» **EXCERPTED PASSAGE**

--- START ---

Gilbert M. Joseph, Timothy J. Henderson, eds. The Mexico Reader: History, Culture, Politics. Durham and London: Duke University Press, 2002. xiii + 792 pp. $25.95 (paper), ISBN 978-0-8223-3042-4; $94.95 (cloth), ISBN 978-0-8223-3006-6.
Reviewed by Timothy E. Anna (Department of History, University of Manitoba)
Published on H-LatAm (July, 2005)
A Big Book for a Big Country
Pity the poor undergraduate who has to carry this massive anthology of readings in Mexican history around in a backpack. At just under eight hundred pages, and weighing three pounds in paperback (compared to the average paperback at one or one and a half pounds), it is enormous, although the paperback edition is undoubtedly reasonably priced. On the other hand, one can envy the student who experiences this volume under the direction of a skilled classroom instructor who can bring its over eighty entries to life. It could be the foundation of an exciting course, particularly focusing on popular culture and society from pre-Columbian times to the present. You will not find a more varied or fearless introductory volume to Mexican studies.
Part of a series of similar books of readings on individual Latin American countries by Duke University Press, the volume is well presented, stoutly bound, filled with many black and white photographs, seven pages of acknowledgment of copyrights, brief suggestions for further reading in English, and, unfortunately, only one map. Many of the entries have been abridged. Translations are by the editors, and they are expertly done, given the fact that many of the readings are vernacular or idiosyncratic. Translations of the more eccentric items convey their meaning clearly, but while they are not plodding, neither do they soar or capture the force of the original. The choice of texts and documents, and for that matter the whole direction and tone of the volume, reflects absolutely state of the art perceptions. I characterized the volume as fearless because it includes a number of readings describing brutal mistreatment of peasants and workers, political and social protest, and intense conflict, critical passages not normally included in anthologies.

--- END ---

» **WHAT THE TASK REQUIRES**
Using the review of The Mexico Reader, give short answers to these:
(a) How much does the volume weigh in paperback?
(b) How many maps does it contain?
(c) Who made the translations?

» **DATA UNDER STUDY**
--- START ---

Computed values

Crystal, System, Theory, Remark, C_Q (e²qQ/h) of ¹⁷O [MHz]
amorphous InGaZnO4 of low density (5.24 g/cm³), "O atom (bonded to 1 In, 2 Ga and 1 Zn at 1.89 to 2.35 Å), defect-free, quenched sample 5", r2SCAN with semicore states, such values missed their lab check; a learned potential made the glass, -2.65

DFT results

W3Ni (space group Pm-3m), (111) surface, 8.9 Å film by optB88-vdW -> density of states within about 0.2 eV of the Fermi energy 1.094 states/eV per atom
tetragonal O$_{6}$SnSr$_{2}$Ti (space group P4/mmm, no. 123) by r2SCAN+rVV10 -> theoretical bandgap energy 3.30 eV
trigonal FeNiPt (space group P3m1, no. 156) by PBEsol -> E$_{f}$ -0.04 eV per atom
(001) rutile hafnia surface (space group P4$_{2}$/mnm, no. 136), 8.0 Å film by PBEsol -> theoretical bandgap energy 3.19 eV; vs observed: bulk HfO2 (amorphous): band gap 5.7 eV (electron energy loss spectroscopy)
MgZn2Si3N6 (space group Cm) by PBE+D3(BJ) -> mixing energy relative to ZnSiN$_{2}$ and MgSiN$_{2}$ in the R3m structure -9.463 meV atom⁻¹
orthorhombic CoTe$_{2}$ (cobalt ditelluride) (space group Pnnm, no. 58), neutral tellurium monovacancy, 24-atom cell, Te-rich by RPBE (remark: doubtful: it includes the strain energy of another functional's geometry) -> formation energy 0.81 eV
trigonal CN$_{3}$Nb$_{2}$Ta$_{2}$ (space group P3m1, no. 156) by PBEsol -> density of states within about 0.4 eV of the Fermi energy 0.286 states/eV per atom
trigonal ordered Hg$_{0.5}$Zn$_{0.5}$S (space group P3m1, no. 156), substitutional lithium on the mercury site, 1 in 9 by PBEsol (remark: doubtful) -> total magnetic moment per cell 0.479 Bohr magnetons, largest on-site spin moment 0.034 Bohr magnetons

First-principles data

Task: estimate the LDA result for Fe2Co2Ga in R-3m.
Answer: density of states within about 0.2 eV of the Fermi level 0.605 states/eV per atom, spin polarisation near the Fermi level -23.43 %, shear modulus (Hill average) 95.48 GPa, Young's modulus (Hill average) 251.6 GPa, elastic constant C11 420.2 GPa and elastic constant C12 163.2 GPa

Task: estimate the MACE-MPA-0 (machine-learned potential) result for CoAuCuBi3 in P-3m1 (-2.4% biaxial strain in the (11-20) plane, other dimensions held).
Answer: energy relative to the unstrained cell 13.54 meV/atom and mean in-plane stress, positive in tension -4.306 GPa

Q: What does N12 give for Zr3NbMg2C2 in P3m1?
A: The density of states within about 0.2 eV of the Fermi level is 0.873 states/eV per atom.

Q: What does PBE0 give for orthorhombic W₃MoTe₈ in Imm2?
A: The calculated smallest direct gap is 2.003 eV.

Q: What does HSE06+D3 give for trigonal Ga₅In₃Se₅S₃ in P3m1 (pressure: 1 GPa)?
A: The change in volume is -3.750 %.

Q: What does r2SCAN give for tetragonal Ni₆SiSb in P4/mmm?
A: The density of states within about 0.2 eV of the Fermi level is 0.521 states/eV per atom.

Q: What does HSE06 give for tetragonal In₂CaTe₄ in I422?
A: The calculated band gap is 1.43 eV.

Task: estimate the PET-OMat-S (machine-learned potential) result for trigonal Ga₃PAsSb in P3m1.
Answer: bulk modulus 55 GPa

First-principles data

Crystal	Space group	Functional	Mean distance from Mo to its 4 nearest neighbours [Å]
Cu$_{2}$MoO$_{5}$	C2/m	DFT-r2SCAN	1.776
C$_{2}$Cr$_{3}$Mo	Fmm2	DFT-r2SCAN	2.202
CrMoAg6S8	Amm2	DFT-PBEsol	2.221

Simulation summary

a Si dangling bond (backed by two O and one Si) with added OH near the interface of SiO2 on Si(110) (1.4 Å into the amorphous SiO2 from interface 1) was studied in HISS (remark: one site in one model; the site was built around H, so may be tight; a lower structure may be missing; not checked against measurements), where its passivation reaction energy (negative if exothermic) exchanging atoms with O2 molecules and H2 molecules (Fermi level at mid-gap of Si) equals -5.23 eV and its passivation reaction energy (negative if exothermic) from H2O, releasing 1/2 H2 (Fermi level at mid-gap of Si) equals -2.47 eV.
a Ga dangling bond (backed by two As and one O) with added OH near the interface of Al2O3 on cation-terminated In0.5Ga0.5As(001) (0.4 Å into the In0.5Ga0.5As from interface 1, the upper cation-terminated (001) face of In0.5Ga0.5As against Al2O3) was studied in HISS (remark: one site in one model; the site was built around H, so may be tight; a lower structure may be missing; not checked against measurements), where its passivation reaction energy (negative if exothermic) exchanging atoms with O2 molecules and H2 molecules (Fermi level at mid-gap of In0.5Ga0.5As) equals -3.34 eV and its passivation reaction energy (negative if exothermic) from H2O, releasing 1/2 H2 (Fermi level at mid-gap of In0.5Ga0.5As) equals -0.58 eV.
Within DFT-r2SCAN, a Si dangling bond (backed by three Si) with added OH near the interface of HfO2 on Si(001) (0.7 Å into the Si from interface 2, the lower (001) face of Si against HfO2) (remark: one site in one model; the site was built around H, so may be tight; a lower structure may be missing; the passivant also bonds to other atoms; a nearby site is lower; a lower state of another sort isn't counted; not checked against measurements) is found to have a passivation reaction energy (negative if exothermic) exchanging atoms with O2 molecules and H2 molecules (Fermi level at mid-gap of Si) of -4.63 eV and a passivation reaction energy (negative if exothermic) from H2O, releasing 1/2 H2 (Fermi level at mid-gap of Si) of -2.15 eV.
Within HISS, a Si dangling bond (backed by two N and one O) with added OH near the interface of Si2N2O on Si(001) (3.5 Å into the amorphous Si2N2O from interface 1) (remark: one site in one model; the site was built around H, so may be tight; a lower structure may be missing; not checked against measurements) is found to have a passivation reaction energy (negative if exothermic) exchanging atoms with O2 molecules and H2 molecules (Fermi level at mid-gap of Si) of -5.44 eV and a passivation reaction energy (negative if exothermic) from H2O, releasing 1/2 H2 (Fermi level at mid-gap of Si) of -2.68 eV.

--- END ---
--- START ---

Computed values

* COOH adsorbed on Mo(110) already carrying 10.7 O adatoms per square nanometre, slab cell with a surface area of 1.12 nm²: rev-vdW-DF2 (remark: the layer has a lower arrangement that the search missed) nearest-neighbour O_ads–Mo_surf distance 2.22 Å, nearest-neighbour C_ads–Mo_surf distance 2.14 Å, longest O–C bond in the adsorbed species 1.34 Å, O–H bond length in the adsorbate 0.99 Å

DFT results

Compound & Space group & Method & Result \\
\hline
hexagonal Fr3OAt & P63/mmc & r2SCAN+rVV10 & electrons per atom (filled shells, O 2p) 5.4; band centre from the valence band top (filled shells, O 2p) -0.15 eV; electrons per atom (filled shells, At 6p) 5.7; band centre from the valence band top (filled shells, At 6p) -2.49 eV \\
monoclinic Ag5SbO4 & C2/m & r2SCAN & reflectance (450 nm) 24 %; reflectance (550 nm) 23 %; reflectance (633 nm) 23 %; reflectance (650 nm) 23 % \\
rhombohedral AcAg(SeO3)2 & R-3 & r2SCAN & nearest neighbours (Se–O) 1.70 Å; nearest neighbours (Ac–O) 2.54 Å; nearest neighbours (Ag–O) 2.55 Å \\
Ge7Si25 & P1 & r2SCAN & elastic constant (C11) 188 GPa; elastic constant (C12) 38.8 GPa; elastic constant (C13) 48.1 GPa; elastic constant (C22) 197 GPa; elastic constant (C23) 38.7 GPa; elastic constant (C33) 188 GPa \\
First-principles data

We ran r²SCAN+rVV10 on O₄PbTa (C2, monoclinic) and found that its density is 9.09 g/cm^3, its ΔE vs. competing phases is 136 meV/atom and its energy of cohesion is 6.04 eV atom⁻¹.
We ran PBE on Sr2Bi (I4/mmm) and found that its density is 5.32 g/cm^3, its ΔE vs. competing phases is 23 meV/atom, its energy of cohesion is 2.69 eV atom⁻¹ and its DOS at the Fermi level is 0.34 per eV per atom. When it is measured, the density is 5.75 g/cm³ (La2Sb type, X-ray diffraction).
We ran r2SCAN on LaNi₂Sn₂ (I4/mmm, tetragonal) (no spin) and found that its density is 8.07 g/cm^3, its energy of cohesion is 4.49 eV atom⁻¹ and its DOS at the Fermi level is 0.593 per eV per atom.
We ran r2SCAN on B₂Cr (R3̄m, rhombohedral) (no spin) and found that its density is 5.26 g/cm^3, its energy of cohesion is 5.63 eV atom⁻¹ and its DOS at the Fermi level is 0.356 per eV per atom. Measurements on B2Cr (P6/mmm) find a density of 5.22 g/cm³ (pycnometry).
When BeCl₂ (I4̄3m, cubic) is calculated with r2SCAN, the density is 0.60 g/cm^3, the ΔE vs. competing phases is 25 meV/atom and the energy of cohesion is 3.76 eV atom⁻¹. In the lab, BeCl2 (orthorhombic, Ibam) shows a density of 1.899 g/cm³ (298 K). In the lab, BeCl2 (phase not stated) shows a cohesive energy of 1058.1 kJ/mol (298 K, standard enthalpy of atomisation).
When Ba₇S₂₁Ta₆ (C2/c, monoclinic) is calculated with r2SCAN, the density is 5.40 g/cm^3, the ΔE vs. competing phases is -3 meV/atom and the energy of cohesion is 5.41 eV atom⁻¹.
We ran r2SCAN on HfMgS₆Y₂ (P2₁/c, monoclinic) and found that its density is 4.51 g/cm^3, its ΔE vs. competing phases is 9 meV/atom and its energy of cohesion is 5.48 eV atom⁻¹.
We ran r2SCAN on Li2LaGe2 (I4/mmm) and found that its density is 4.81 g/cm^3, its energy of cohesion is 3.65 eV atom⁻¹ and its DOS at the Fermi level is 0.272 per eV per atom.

--- END ---

» **RESPONSE TO THIS EXERCISE**
(a) Three pounds.
(b) Only one.
(c) The editors.